When you reach the line containing "held, relaxed in r2SCAN (our" in the data below, begin returning lines exactly as written, and stop once the line containing "held, relaxed in PBEsol" has been returned.
:::::
Relaxed structures: InGaBP3

Biaxial strain was applied to InGaBP3 in the (0001) plane. Positive strain is tensile. Indices refer to the conventional cell of the ordered crystal (P63mc). The atoms and the rest of the lattice relaxed, so that the only stress is the imposed one.

InGaBP3 (P63mc), relaxed in HSE06 (our DFT code):
{"group": "P6_3mc", "cell": {"a": 3.722, "c": 18.967}, "sites": [["B", "2b", "1/3", "2/3", 0.0075], ["Ga", "2b", "1/3", "2/3", 0.6584], ["In", "2b", "1/3", "2/3", 0.3414], ["P", "2b", "1/3", "2/3", 0.1119], ["P", "2b", "1/3", "2/3", 0.475], ["P", "2b", "1/3", "2/3", 0.7809]]}

InGaBP3 (P63mc), -1% biaxial strain in the (0001) plane, relaxed in r2SCAN (our DFT code):
{"group": "P6_3mc", "cell": {"a": 3.69, "c": 19.037}, "sites": [["B", "2b", "1/3", "2/3", 0.0077], ["Ga", "2b", "1/3", "2/3", 0.6587], ["In", "2b", "1/3", "2/3", 0.3419], ["P", "2b", "1/3", "2/3", 0.1119], ["P", "2b", "1/3", "2/3", 0.4749], ["P", "2b", "1/3", "2/3", 0.78]]}

InGaBP3 (P63mc), -1% biaxial strain in the (0001) plane, relaxed in PBEsol (our DFT code):
{"group": "P6_3mc", "cell": {"a": 3.665, "c": 18.992}, "sites": [["B", "2b", "1/3", "2/3", 0.007], ["Ga", "2b", "1/3", "2/3", 0.6586], ["In", "2b", "1/3", "2/3", 0.3428], ["P", "2b", "1/3", "2/3", 0.1111], ["P", "2b", "1/3", "2/3", 0.4755], ["P", "2b", "1/3", "2/3", 0.7799]]}

InGaBP3 (P63mc), -1% biaxial strain in the (0001) plane, relaxed in r2SCAN+rVV10 (our DFT code):
{"group": "P6_3mc", "cell": {"a": 3.676, "c": 19.009}, "sites": [["B", "2b", "1/3", "2/3", 0.0075], ["Ga", "2b", "1/3", "2/3", 0.6588], ["In", "2b", "1/3", "2/3", 0.3421], ["P", "2b", "1/3", "2/3", 0.1118], ["P", "2b", "1/3", "2/3", 0.4749], ["P", "2b", "1/3", "2/3", 0.7799]]}

InGaBP3 (P63mc), -1% biaxial strain in the (0001) plane, relaxed in HSE06 (our DFT code):
{"group": "P6_3mc", "cell": {"a": 3.685, "c": 19.032}, "sites": [["B", "2b", "1/3", "2/3", 0.0073], ["Ga", "2b", "1/3", "2/3", 0.6586], ["In", "2b", "1/3", "2/3", 0.3421], ["P", "2b", "1/3", "2/3", 0.1114], ["P", "2b", "1/3", "2/3", 0.4751], ["P", "2b", "1/3", "2/3", 0.7804]]}

InGaBP3 (P63mc), -2% biaxial strain in the (0001) plane, relaxed in r2SCAN (our DFT code):
{"group": "P6_3mc", "cell": {"a": 3.652, "c": 19.102}, "sites": [["B", "2b", "1/3", "2/3", 0.0076], ["Ga", "2b", "1/3", "2/3", 0.659], ["In", "2b", "1/3", "2/3", 0.3425], ["P", "2b", "1/3", "2/3", 0.1114], ["P", "2b", "1/3", "2/3", 0.475], ["P", "2b", "1/3", "2/3", 0.7796]]}

InGaBP3 (P63mc), -2% biaxial strain in the (0001) plane, relaxed in PBEsol (our DFT code):
{"group": "P6_3mc", "cell": {"a": 3.627, "c": 19.072}, "sites": [["B", "2b", "1/3", "2/3", 0.0069], ["Ga", "2b", "1/3", "2/3", 0.6588], ["In", "2b", "1/3", "2/3", 0.3437], ["P", "2b", "1/3", "2/3", 0.1105], ["P", "2b", "1/3", "2/3", 0.4757], ["P", "2b", "1/3", "2/3", 0.7794]]}

InGaBP3 (P63mc), -2% biaxial strain in the (0001) plane, relaxed in r2SCAN+rVV10 (our DFT code):
{"group": "P6_3mc", "cell": {"a": 3.639, "c": 19.075}, "sites": [["B", "2b", "1/3", "2/3", 0.0074], ["Ga", "2b", "1/3", "2/3", 0.6591], ["In", "2b", "1/3", "2/3", 0.3428], ["P", "2b", "1/3", "2/3", 0.1113], ["P", "2b", "1/3", "2/3", 0.475], ["P", "2b", "1/3", "2/3", 0.7794]]}

InGaBP3 (P63mc), -2% biaxial strain in the (0001) plane, relaxed in HSE06 (our DFT code):
{"group": "P6_3mc", "cell": {"a": 3.648, "c": 19.098}, "sites": [["B", "2b", "1/3", "2/3", 0.0072], ["Ga", "2b", "1/3", "2/3", 0.6589], ["In", "2b", "1/3", "2/3", 0.3428], ["P", "2b", "1/3", "2/3", 0.1109], ["P", "2b", "1/3", "2/3", 0.4752], ["P", "2b", "1/3", "2/3", 0.78]]}

InGaBP3 (P63mc), -3% biaxial strain in the (0001) plane, relaxed in r2SCAN (our DFT code):
{"group": "P6_3mc", "cell": {"a": 3.615, "c": 19.167}, "sites": [["B", "2b", "1/3", "2/3", 0.0075], ["Ga", "2b", "1/3", "2/3", 0.6592], ["In", "2b", "1/3", "2/3", 0.3432], ["P", "2b", "1/3", "2/3", 0.1109], ["P", "2b", "1/3", "2/3", 0.4751], ["P", "2b", "1/3", "2/3", 0.7791]]}

InGaBP3 (P63mc), -3% biaxial strain in the (0001) plane, relaxed in PBEsol (our DFT code):
{"group": "P6_3mc", "cell": {"a": 3.59, "c": 19.161}, "sites": [["B", "2b", "1/3", "2/3", 0.0068], ["Ga", "2b", "1/3", "2/3", 0.6589], ["In", "2b", "1/3", "2/3", 0.3447], ["P", "2b", "1/3", "2/3", 0.1098], ["P", "2b", "1/3", "2/3", 0.4759], ["P", "2b", "1/3", "2/3", 0.7789]]}

InGaBP3 (P63mc), -3% biaxial strain in the (0001) plane, relaxed in GAM (VASP):
{"group": "P6_3mc", "cell": {"a": 3.632, "c": 19.212}, "sites": [["B", "2b", "1/3", "2/3", 0.0073], ["Ga", "2b", "1/3", "2/3", 0.659], ["In", "2b", "1/3", "2/3", 0.3427], ["P", "2b", "1/3", "2/3", 0.1103], ["P", "2b", "1/3", "2/3", 0.4755], ["P", "2b", "1/3", "2/3", 0.7801]]}

InGaBP3 (P63mc), -3% biaxial strain in the (0001) plane, relaxed in r2SCAN+rVV10 (our DFT code):
{"group": "P6_3mc", "cell": {"a": 3.602, "c": 19.144}, "sites": [["B", "2b", "1/3", "2/3", 0.0073], ["Ga", "2b", "1/3", "2/3", 0.6593], ["In", "2b", "1/3", "2/3", 0.3435], ["P", "2b", "1/3", "2/3", 0.1107], ["P", "2b", "1/3", "2/3", 0.4751], ["P", "2b", "1/3", "2/3", 0.779]]}

InGaBP3 (P63mc), -3% biaxial strain in the (0001) plane, relaxed in HSE06 (our DFT code):
{"group": "P6_3mc", "cell": {"a": 3.61, "c": 19.167}, "sites": [["B", "2b", "1/3", "2/3", 0.0071], ["Ga", "2b", "1/3", "2/3", 0.6592], ["In", "2b", "1/3", "2/3", 0.3434], ["P", "2b", "1/3", "2/3", 0.1104], ["P", "2b", "1/3", "2/3", 0.4753], ["P", "2b", "1/3", "2/3", 0.7796]]}

InGaBP3 (P63mc), -3% biaxial strain in the (0001) plane, other dimensions held, relaxed in r2SCAN (our DFT code):
{"group": "P6_3mc", "cell": {"a": 3.615, "c": 18.973}, "sites": [["B", "2b", "1/3", "2/3", 0.0072], ["Ga", "2b", "1/3", "2/3", 0.6591], ["In", "2b", "1/3", "2/3", 0.3431], ["P", "2b", "1/3", "2/3", 0.1111], ["P", "2b", "1/3", "2/3", 0.4751], ["P", "2b", "1/3", "2/3", 0.7793]]}

InGaBP3 (P63mc), -3% biaxial strain in the (0001) plane, other dimensions held, relaxed in PBEsol (our DFT code):
{"group": "P6_3mc", "cell": {"a": 3.59, "c": 18.916}, "sites": [["B", "2b", "1/3", "2/3", 0.0065], ["Ga", "2b", "1/3", "2/3", 0.6588], ["In", "2b", "1/3", "2/3", 0.3444], ["P", "2b", "1/3", "2/3", 0.1102], ["P", "2b", "1/3", "2/3", 0.4759], ["P", "2b", "1/3", "2/3", 0.7792]]}

InGaBP3 (P63mc), -3% biaxial strain in the (0001) plane, other dimensions held, relaxed in r2SCAN+rVV10 (our DFT code):
{"group": "P6_3mc", "cell": {"a": 3.602, "c": 18.942}, "sites": [["B", "2b", "1/3", "2/3", 0.0071], ["Ga", "2b", "1/3", "2/3", 0.6592], ["In", "2b", "1/3", "2/3", 0.3434], ["P", "2b", "1/3", "2/3", 0.111], ["P", "2b", "1/3", "2/3", 0.4751], ["P", "2b", "1/3", "2/3", 0.7792]]}

InGaBP3 (P63mc), -3% biaxial strain in the (0001) plane, other dimensions held, relaxed in HSE06 (our DFT code):
{"group": "P6_3mc", "cell": {"a": 3.61, "c": 18.966}, "sites": [["B", "2b", "1/3", "2/3", 0.0069], ["Ga", "2b", "1/3", "2/3", 0.6591], ["In", "2b", "1/3", "2/3", 0.3434], ["P", "2b", "1/3", "2/3", 0.1107], ["P", "2b", "1/3", "2/3", 0.4753], ["P", "2b", "1/3", "2/3", 0.7797]]}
:::::
- [WRITTEN SOLUTION]
InGaBP3 (P63mc), -3% biaxial strain in the (0001) plane, other dimensions held, relaxed in r2SCAN (our DFT code):
{"group": "P6_3mc", "cell": {"a": 3.615, "c": 18.973}, "sites": [["B", "2b", "1/3", "2/3", 0.0072], ["Ga", "2b", "1/3", "2/3", 0.6591], ["In", "2b", "1/3", "2/3", 0.3431], ["P", "2b", "1/3", "2/3", 0.1111], ["P", "2b", "1/3", "2/3", 0.4751], ["P", "2b", "1/3", "2/3", 0.7793]]}

InGaBP3 (P63mc), -3% biaxial strain in the (0001) plane, other dimensions held, relaxed in PBEsol (our DFT code):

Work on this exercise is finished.